The cantata Dona Nobis Pacem by Ralph Vaughan Williams was written at a time when the country was slowly awakening to the possibility of a second European conflict. When invited to provide a work for the centenary of the Huddersfield Choral Society in October 1936, Vaughan Williams remembered that he had in his drawer an unpublished setting of Walt Whitman’s ‘Dirge for Two Veterans’, taken from Whitman’s 1865 collection Drum Taps inspired by the American Civil War which had just ended. Vaughan Williams had written it in 1911 before the First World War, and now resurrected it as the centrepiece of this new work, preceding it with two further poems by Whitman, also from Drum Taps: ‘Beat!
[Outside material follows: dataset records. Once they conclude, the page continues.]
ML estimates for materials that may not exist.

Formula & Space group & Case & Method & Valence band maximum below the vacuum level [eV] \\
\hline
BaCuNbO4 & I-4 & (100) surface & ML-r²SCAN & 4.43 \\
YAl2F9 (10-10) surface & P321 & - & ML-r²SCAN & 9.94 \\
ordered SrTe0.25Se0.75 (20-1) surface & P21/m & - & ML-r²SCAN+rVV10 & 4.60 \\
K3TaSe4 (110) surface & Pmn21 & - & ML-r²SCAN & 4.62 \\
Ba4LaBiTe4 (110) surface & F-43m & - & ML-r²SCAN+rVV10 & 3.91 \\
Na3Fe2Se4 (111) surface & Pnma & - & ML-r²SCAN & 4.32 \\
Zn26BeSe27 & F-43m & (110) surface & ML-r²SCAN & 6.01 \\
MgGeSeO6 (0001) surface & P312 & - & ML-r²SCAN & 6.85 \\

Predictions of a model fitted to DFT for materials that may not exist:

We ran ML-r²SCAN+rVV10 on the (001) surface of triclinic Ge2CSeO4 (space group P-1) and found that its surface energy is 0.13 J/m².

A fitted model's guesses for possibly hypothetical materials.

ML-r2SCAN+D3 run on a-As41Ga14S11Se34 (remark: a learned potential made the glass) finished: ΔE_form = -0.2 eV per atom
ML-r2SCAN meta-GGA run on amorphous Cr66Si20Hf14 oxide (remark: a learned potential made the glass) finished: zero-frequency dielectric constant = 10
ML-r2SCAN+rVV10 run on Ti2Sn3O10 [Cmm2, orthorhombic] finished: shear modulus = 105 GPa
ML-r2SCAN+rVV10 with HSE06 band edges run on 1L PdSe2 contacted by HfSiS (remark: this method failed a lab check) finished: n-type Schottky barrier height = 1.0 eV
ML-r2SCAN+rVV10 run on bilayer VSe3 (remark: this method failed a lab check) finished: interfacial work of separation = 0.37 J/m2
ML-HSE06 hybrid DFT run on Ba10Mo2W3O25 [Cc] finished: high-frequency dielectric constant ε_∞ = 3.9
ML-r2SCAN with hybrid band edges run on amorphous Si2Y2O7 on GaSb (remark: a learned potential made the glass; this method failed a lab check) finished: conduction-band offset ΔE_c (Si2Y2O7 relative to GaSb) = 2.9 eV
ML-r2SCAN+rVV10 with HSE06 band edges run on Zn(0001)/MgO(001) finished: n-type Schottky barrier height = 3.6 eV
ML-r2SCAN+rVV10 with HSE06 band edges run on TiC(100) (Fm-3m)/GaPO4(10-10) (P3121) (remark: this method failed a lab check) finished: n-type Schottky barrier height = 0.9 eV
ML-HSE06 with spin–orbit coupling run on interface of Cd0.4375Mg0.5625S0.875Te0.125 with Ga0.75Al0.25As grown on GaAs(001) (remark: this method failed a lab check) finished: valence band step from Al0.25Ga0.75As to Cd0.4375Mg0.5625S0.875Te0.125 = -1.2 eV
ML-r2SCAN meta-GGA run on Hf4Nb24AsAuC3N2 [P-6m2, hexagonal] finished: shear modulus = 72 GPa
ML-r2SCAN with HSE06 band edges run on Li4Al3Te6I [R3, rhombohedral], point defect Li_Te, under the most favorable growth conditions for the defect (remark: further charges may be stable) finished: formation energy ΔE_f with the Fermi level at the center of the bandgap = 2.3 eV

Beat! Drums!’ and ‘Reconciliation’. He prefaced this group of Whitman poems with a setting of the words of the Agnus Dei of the Latin Mass, and followed it with a passage from a speech given in Parliament by John Bright in 1855 at the time of the Crimean War. (‘The Angel of Death has been abroad throughout the land; you may almost hear the beating of his wings …’. Vaughan Williams claimed to be the only composer ever to have set a passage from the proceedings of the House of Commons!) In the last two sections he used a series of passages drawn from the Old Testament which together express optimism for future peace. The text is rounded off with the verse from St Luke ‘Glory to God in the Highest and on earth peace, Good will towards men’ and a final repetition of the plea ‘Grant us peace’ in the work’s title.
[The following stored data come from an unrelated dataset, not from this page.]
Estimates from a network trained on simulations for known or invented materials (not simulated directly):

Q: What does ML-r2SCAN+rVV10 give for I4/mmm WSi2(110) on P-4m2 InGaAs2(100) [zincblende (110)] (remark: this method failed a lab check)?
A: The separation work is 1.6 J/m^2.

Q: What does ML-r2SCAN+rVV10 give for Cu(111) deposited on LaZn(111) (remark: this method failed a lab check)?
A: The separation work is 2.6 J/m^2.

Task: estimate the ML-r2SCAN+rVV10 result for NaYS2(10-14) deposited on c-BN(100) (remark: this method failed a lab check).
Answer: separation work 1.0 J/m^2

Q: What does ML-r2SCAN+rVV10 give for I-42d CuAlTe2(110) on R3m MoS2(0001) (remark: this method failed a lab check)?
A: The separation work is 0.2 J/m^2.

Task: estimate the ML-r2SCAN+rVV10 result for F-43m CdS(110) on P4/mmm TaRu(101) (remark: this method failed a lab check).
Answer: separation work 2.2 J/m^2

Task: estimate the ML-r2SCAN+rVV10 result for Fm-3m ZrC(100) on Pbcn MgNb2O6(100) (remark: this method failed a lab check).
Answer: separation work 1.1 J/m^2

Task: estimate the ML-r2SCAN+rVV10 result for AgCuS(100) deposited on La2SiO5(100) (remark: this method failed a lab check).
Answer: separation work 0.8 J/m^2

Q: What does ML-r2SCAN+rVV10 give for LaSb(100) deposited on BeS(110) (remark: this method failed a lab check)?
A: The separation work is 0.3 J/m^2.

Q: What does ML-r2SCAN+rVV10 give for TiAl(101) deposited on GdScO3(001) (remark: this method failed a lab check)?
A: The separation work is 2.2 J/m^2.

Q: What does ML-r2SCAN+rVV10 give for Ag3Sn(001) deposited on Bi2O2Se(112) (remark: this method failed a lab check)?
A: The separation work is 0.8 J/m^2.

Task: estimate the ML-r2SCAN+rVV10 result for ZrS(001) deposited on Ca4P2O(001) (remark: this method failed a lab check).
Answer: separation work 0.6 J/m^2

Q: What does ML-r2SCAN+rVV10 give for I4/mmm Hf3Te2(001) on Fm-3m TaN(100) (remark: this method failed a lab check)?
A: The separation work is 0.9 J/m^2.

Q: What does ML-r2SCAN+rVV10 give for NiGe(101) deposited on TiB2(10-11), coincidence cell 3 (remark: this method failed a lab check)?
A: The separation work is 3.2 J/m^2.

Task: estimate the ML-r2SCAN+rVV10 result for Imm2 Cu2SnTe3(010) on Pa-3 CuS2(100) (remark: this method failed a lab check).
Answer: separation work 0.5 J/m^2

Task: estimate the ML-r2SCAN+rVV10 result for LaOF(100) deposited on Li2Te(110) (remark: this method failed a lab check).
Answer: separation work 1.1 J/m^2

Task: estimate the ML-r2SCAN+rVV10 result for Gd2BiO2(001) deposited on SiGe(110) (remark: this method failed a lab check).
Answer: separation work 2.7 J/m^2

Task: estimate the ML-r2SCAN+rVV10 result for Ta2C(0001) deposited on TiRu(110) (remark: this method failed a lab check).
Answer: separation work 5.6 J/m^2

Task: estimate the ML-r2SCAN+rVV10 result for I4/mmm Sr2ZnN2(001) on P63/mmc LiO(0001) (remark: this method failed a lab check).
Answer: separation work 1.9 J/m^2

Task: estimate the ML-r2SCAN+rVV10 result for R3m InSe(0001) on P-4m2 InGaAs2(100) [zincblende (110)] (remark: this method failed a lab check).
Answer: separation work 0.2 J/m^2

Task: estimate the ML-r2SCAN+rVV10 result for F-43m InAs(110) on Pnma SrZrO3(010) (remark: this method failed a lab check).
Answer: separation work 0.7 J/m^2

Q: What does ML-r2SCAN+rVV10 give for P63/mmc Os(0001) on Fd-3m C(111), fit 2 (remark: this method failed a lab check)?
A: The separation work is 6.2 J/m^2.

Q: What does ML-r2SCAN+rVV10 give for CaCO3(10-14) deposited on Ba2TiO4(001) (remark: this method failed a lab check)?
A: The separation work is 0.9 J/m^2.

Q: What does ML-r2SCAN+rVV10 give for MgTa2O6(100) deposited on NiMnSb(100) (remark: this method failed a lab check)?
A: The separation work is 1.3 J/m^2.

Q: What does ML-r2SCAN+rVV10 give for SrTe(100) deposited on MoP(10-11) (remark: this method failed a lab check)?
A: The separation work is 1.2 J/m^2.

Task: estimate the ML-r2SCAN+rVV10 result for BAs(100) deposited on BaCl2(100) (remark: this method failed a lab check).
Answer: separation work 0.5 J/m^2

Q: What does ML-r2SCAN+rVV10 give for In4Se3(100) deposited on SrBi2Ta2O9(100) (remark: this method failed a lab check)?
A: The separation work is 0.8 J/m^2.

Q: What does ML-r2SCAN+rVV10 give for R-3m BaGeF6(11-20) on Fm-3m SrF2(111) (remark: this method failed a lab check)?
A: The separation work is 0.5 J/m^2.

Task: estimate the ML-r2SCAN+rVV10 result for P63/mmc Nb4AlC3(0001) on Fd-3m Ge(100), fit 3 (remark: this method failed a lab check).
Answer: separation work 3.2 J/m^2

Q: What does ML-r2SCAN+rVV10 give for NaCl(100) deposited on InS(010) (remark: this method failed a lab check)?
A: The separation work is 0.2 J/m^2.

Task: estimate the ML-r2SCAN+rVV10 result for RuB2(001) deposited on hexagonal MoTe2(0001) (remark: this method failed a lab check).
Answer: separation work 1.2 J/m^2

Q: What does ML-r2SCAN+rVV10 give for TiS3(10-1) deposited on cubic CdSe(100) (remark: this method failed a lab check)?
A: The separation work is 0.3 J/m^2.

Task: estimate the ML-r2SCAN+rVV10 result for Pm-3m YZn(100) on P6222 NbSi2(10-10) (remark: this method failed a lab check).
Answer: separation work 3.5 J/m^2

Some have criticised the music because the ‘Dirge for two veterans’, of 1911, is stylistically a little apart from the remainder written in the winter of 1935–6. The ‘Dirge’ is as close as Vaughan Williams ever came to writing a Mahlerian funeral march (he was not a Mahler fan), and it certainly commands the attention in a different way to the music before and after. Nonetheless the whole work is welded together by the composer’s sense of urgency; as Simon Heffer, Vaughan Williams’ biographer, has said of Dona Nobis Pacem, his ‘main inspiration is drawn not from the soil of England, but from the whole world going mad around him’. The music for the words from Micah (‘nation shall not lift up a sword against nation, neither shall they learn war any more …’), and thereafter, becomes more optimistic, a foreshadowing of the last movement Passacaglia of the future Fifth Symphony; but, unlike the later work, here the music returns to a state of hesitant prayer sung ppp by the chorus and solo soprano, a prayer that at the time was not to be granted.
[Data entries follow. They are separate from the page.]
Approximate values from a learned model for known or invented materials (not calculations)

Calculations on TlC4O2F2 (space group P-1) with ML-DFT-HSE06 yield an estimated electronic band gap of 3.96 eV.
Calculations on Ba2Zr2Zn17Ag7Pt2 (space group R-3m) with ML-DFT-r2SCAN yield a bare plasma frequency ω_pl of 3.14 eV.
With ML-r2SCAN+rVV10 with HSE06 band edges, we obtain for NiSi(001) on SrBi2Ta2O9(110) (remark: this method failed a lab check) a Φ_Bn of 0.27 eV.
With ML-r2SCAN+rVV10, we obtain for Fm-3m Li2S(110) on Pnma CaZrO3(010) (remark: this method failed a lab check) an interfacial work of separation of 1.20 J/m2.
Calculations on Fe2MoWO8F2 (space group P-1) with ML-r2SCAN+rVV10 yield a formation energy from the elements of -2.14 eV atom⁻¹.
With ML-DFT-PBEsol, we obtain for a BaZr5(30-31) slab (space group P6/mmm) a workfunction of 2.99 eV.
With ML-DD-RSH-CAM, we obtain for chlorine replacing sulfur in Cu2WS4 (space group I-42m) (remark: further charges may be stable) a (0/+) thermodynamic transition level above the valence band edge of 1.44 eV.
Calculations on Sr3Rh8Si6 (space group Fmmm) with ML-DFT-r2SCAN yield an electrical resistivity at 300 K of 31.1 μΩ·cm.
With ML-DFT-HSE06, we obtain for a vacancy on the rubidium sublattice in RbKAgP (space group P2_1/m) (remark: further charges may be stable) a (0/+) thermodynamic transition level above the valence band edge of 0.10 eV.
With ML-r2SCAN+rVV10, we obtain for Na2GaAlTe4 (space group I-42m) a hole effective mass of 0.62 m0.
With ML-r2SCAN+rVV10 with HSE06 band edges, we obtain for P21/c BaO2H2(10-1) on Im-3 IrP3(100) a valence band discontinuity ΔE_v (positive if higher in BaO2H2) of -3.28 eV.
With ML-RPBE, we obtain for a VCo3Ni18Mo2(110) slab (space group P4/n) a DFT (RPBE) adsorption energy for C* of 1.57 eV.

Estimates, from a fitted model

# ML-estimated volume per atom [Å³ per atom]
FGaO<sub>4</sub>Se = 12.47
CeCr<sub>12</sub> = 13.22
Tl5S5Br = 27.7
ZrH7TeO4F5 = 10.82
Li<sub>4</sub>TiSn<sub>2</sub> = 18.79
MnIr<sub>2</sub>Pb = 15.94
TlY<sub>2</sub>Cu<sub>3</sub>S<sub>5</sub> = 20.4
Ce3ScI3 = 34.7
Fe2Mg (space group P63/mmc) = 14.13
GePr₃Tl₄ = 27.3
NbHfGa<sub>3</sub> = 16.99
Li2PtS = 14.25
Ca<sub>2</sub>Nb = 31.7
Ca<sub>3</sub>AuO = 21.9
Gd(SbO<sub>3</sub>)<sub>3</sub> = 12.53
TbSnPt<sub>2</sub> (space group Fm-3m) = 19.85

Dona Nobis Pacem was performed many times in that anxious period leading up to the Second World War, and given its connections with both World Wars it is again being taken up by choral societies throughout the country as we come to commemorate the outbreak of the First. The work reminds us that war inevitably brings misery and loss. Vaughan Williams knew that as well as anyone yet at the same time he was convinced that, given the circumstances, this war needed to be fought. The composer, like everyone else, was a member of his community and while he was ready to warn his countrymen of the horrors that might lie ahead, he had no hesitation in playing his part in both of the great wars once they had started.